A day after officials from drainage department, led by Sub-divisional Officer (SDO) Raghav Garg visited the village on January 8 (after it was reported in Chandigarh Newsline) and ordered removal of the illegal construction, a delegation of villagers met Derabassi Sub-divisional Magistrate (SDM) Pooja Siyal and told her that it had been made with their “consent” and it helps them access their fields located on the other side of the river.

“We met Derabassi SDM and gave her a memorandum that we need a proper road so that we could go to our fields,” said Jaswinder Singh, who is from the Congress party. The bridge came up around two months ago.

Mine fields According to the witnesses, the illegal miners operate at the night and that is when the bridge sees the most traffic as tippers go up and down ferrying the sand out. (Express photo: Jasbir Malhi)

Jaswinder claimed it was a “long-pending demand” of the village. “We constructed it at our own level,” he said.  He was, however, not clear about who exactly from the village was involved in the construction. There is no panchayat resolution for such a bridge. No permissions have been taken or granted for the bridge. But Jaswinder brushed away all suggestions of illegality.

A visit to the bridge during day reveals that villagers indeed use it. Tractors and bullock carts were crossing over. However, the presence of tipper trucks and some JCB machines parked near houses in the village are a giveaway.
“What it means is that many people in the village are involved in this activity,” said a Kakrali resident who wished not to be named.

According to the witnesses, the illegal miners operate at the night and that is when the bridge sees the most traffic as tippers go up and down ferrying the sand out. The illegally-mined sand is said to be sold in market for Rs 25,000 to 26,000 per tipper truck, while a tipper of illegally-mined gravel costs Rs 30,000.


A Kakrali villager, who has a small business in Mubarikpur, alleged that a police naka, set up at the entry of the village last year, is no longer there. In March 2018, the district mining department issued 45 notices to the residents of Kakrali village after it was found that many farmers gave up their agricultural land to the illegal miners on lease for digging up sand.

“On inspection, we found that the fields were dug up to 30 to 40-feet deep. As per our directions digging up to 10 feet (3 m) is allowed. After the inspection, our department issued the notices to the farmers. The farmers then paid fine, depending upon the quantity of sand dug up from the fields,” district mining officer Simarpreet Kaur Dhillon told Chandigarh Newsline, adding that a case was recently registered against one Naunihal Singh who has a chunk of land in Kakrali village where illegal mining had taken place.
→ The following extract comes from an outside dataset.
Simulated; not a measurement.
{"material": "Nb₂AlC on InGaAs₂(001)", "family": "metallic compounds on III–V and II–VI semiconductors", "design": {"semiconductor": "InGaAs2", "face": "(001)", "contact": "Nb2AlC"}, "name": "Nb₂AlC on InGaAs₂(001)", "semiconductor": "InGaAs2", "semiconductor_face": "(001)", "contact": "Nb2AlC", "contact_structure": "MAX phase", "contact_space_group": "P6_3/mmc", "spin": "none, so any magnetic order is left out", "terminating_element": null, "segregated_element": null, "method": "Periodic cells of alternating semiconductor and contact, each with two interfaces and its own orientation of the contact, which takes the strain. The learned potential PET-MAD chose each cell's endings and arrangement. Our DFT code then relaxed all but the semiconductor's middle in r²SCAN (PAW, 480 eV). A barrier joins r²SCAN's Fermi level to the bulk's HSE06 band edges through the electrostatic potential in that middle, with spin–orbit coupling in the valence edge. It and the interface energy are means of the cell's two interfaces. The interface energy is against the bulk semiconductor and the strained contact, whose strain energy is the learned potential's, at the chemical potentials given, which are in the middle of any range that is left free, and against the pure element for any added atoms. That with no reservoir has each cell at the potentials that favour it least, of those that the two crystals allow with the difference between the two mixed elements held as given. A relaxation has settled once its forces are under 0.12 eV/Å and the next step promises under 0.03 eV, or once they are under 0.35 eV/Å and two steps have gained under 0.03 eV.", "check_against_measurements": {"summary": "This method failed its comparison with measurements on such contacts. Against 47 published barriers of cleanly laid contacts on III–V crystals, nearly all pure metals and two on an antimony-covered face, it was 0.30 eV off (root mean square), and 0.19 eV too low on average. The difference between two contacts on one crystal was 0.22 eV off, which is worse than the 0.17 eV of predicting none, though the difference between two semiconductors under one metal did beat that. These compounds, the ordered alloys and interface energies are unchecked. So these values are this method's, and aren't known to be a real contact's.", "properties": {}}, "notes": ["with one cell, the barrier is that of the arrangement found, and another search could give a different one", "arsenic's chemical potential is against its layers as r²SCAN relaxed them, which lie much further apart than in grey arsenic", "every interface is clean and at 0 K; the search lets the outer 3 to 4 Å of each crystal mix, which for a reactive metal can take up most or all of the contact, as that may be only 11 Å thick", "the search is short and can miss the lowest arrangement, and the barriers have no image lowering or band bending", "the k-mesh is shifted to leave out the zone's centre, so states at a band's very edge aren't sampled; a negative barrier means that the Fermi level lies in the band, and its size is rough", "VASP supplied the band edges' small steps from the k-mesh to the true extrema, and the spin–orbit shift", "the two mixed elements' chemical potentials differ as the energies of formation of InAs and GaAs do, or as nearly as the contact allows", "InGaAs₂ is an ordered crystal, which stands for the alloy with equal parts"], "caution": "Some of these results are doubtful; see the notes after them.", "electron_barrier_eV": -0.23, "hole_barrier_eV": 0.75, "hse06_band_gap_eV": 0.52, "interface_energy_J_per_m2": 0.65, "interface_energy_with_no_reservoir_J_per_m2": 1.61, "values_are": "means over the cells", "cells_without_a_result": 0, "barrier_standard_error_eV": 0.14, "barrier_standard_error_is": "from the 0.14 eV by which such a contact's cells usually scatter", "chemical_potentials_against_the_elements_eV": {"In": -0.36, "Ga": -0.49, "As": -0.36, "Nb": -0.42, "Al": -0.83, "C": -0.83}, "cells": [{"contact_face": "(0001)", "contact_strains_percent": [5.2, -1.8], "area_angstrom2": 103.5, "formula": "C48Al36As48Ga24In22Nb98", "electron_barrier_eV": -0.23, "hole_barrier_eV": 0.75, "interface_energy_J_per_m2": 0.65, "rough_electron_barriers_at_the_semiconductors_upper_and_lower_faces_from_the_field_in_its_middle_eV": [-0.16, -0.3], "depth_of_the_deepest_atom_whose_bonding_differs_from_the_bulks_angstrom": 5.9, "k_mesh": [4, 2, 1], "largest_force_eV_per_angstrom": 0.119, "relaxation_settled": true, "thickest_mixed_layer_angstrom": 0.7, "contact_atoms": 182, "contact_atoms_over_3.6_angstrom_from_the_semiconductors": 148, "structure_from_the_learned_potential": {"lattice_angstrom": [[4.154, 8.308, 0.0], [-8.308, 8.308, 0.0], [5.528, 0.16, 48.362]], "species": ["Nb", "Nb", "Nb", "Nb", "Nb", "Nb", "Nb", "Nb", "Nb", "Nb", "Nb", "Nb", "C", "C", "C", "C", "C", "C", "C", "C", "C", "C", "C", "C", "Nb", "Nb", "Nb", "Nb", "Nb", "Nb", "Nb", "Nb", "Nb", "Nb", "Nb", "Nb", "As", "As", "As", "As", "As", "As", "In", "Nb", "Nb", "In", "In", "Ga", "Ga", "Ga", "Ga", "Ga", "Ga", "As", "As", "As", "As", "As", "As", "In", "In", "In", "In", "In", "In", "As", "As", "As", "As", "As", "As", "Ga", "Ga", "Ga", "Ga", "Ga", "Ga", "As", "As", "As", "As", "As", "As", "In", "In", "In", "In", "In", "In", "As", "As", "As", "As", "As", "As", "Ga", "Ga", "Ga", "Ga", "Ga", "Ga", "As", "As", "As", "As", "As", "As", "In", "In", "In", "In", "In", "In", "As", "As", "As", "As", "As", "As", "Ga", "Ga", "Ga", "Ga", "Ga", "In", "Ga", "As", "As", "As", "As", "As", "As", "Nb", "Nb", "Nb", "Nb", "Nb", "Nb", "Nb", "Nb", "Nb", "Nb", "Nb", "Nb", "C", "C", "C", "C", "C", "C", "C", "C", "C", "C", "C", "C", "Nb", "Nb", "Nb", "Nb", "Nb", "Nb", "Nb", "Nb", "Nb", "Nb", "Nb", "Nb", "Al", "Al", "Al", "Al", "Al", "Al", "Al", "Al", "Al", "Al", "Al", "Al", "Nb", "Nb", "Nb", "Nb", "Nb", "Nb", "Nb", "Nb", "Nb", "Nb", "Nb", "Nb", "C", "C", "C", "C", "C",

Mohali Deputy Commissioner (DC) Gurpreet Kaur Sapra said that she had directed the mining department to take action against illegal mining. “I will ask the Derabassi SDM about the issue in Kakrali village and if any illegal activity is going on, I will take action against the offenders,” she said.

Mohali Senior Superintendent of Police (SSP) Kuldeep Singh Chahal said that they registered FIRs whenever they received any complaint of illegal mining in the district. When asked why the police naka was shifted from Kakrali village to another place, the SSP said that it was done as there were complaints from Mubarikpur side, but he would review the decision.

Vigilance Bureau (VB) is also investigating illegal mining in Kakrali after Chief Minister Captain Amarinder Singh marked an inquiry last year. A VB officer told Chandigarh Newsline that during their probe they found that the illegal mining took place in the fields of some residents of Kakrali village and on the bed of Ghaggar river.


“The probe is still on. The agency will soon submit its report,” the officer said.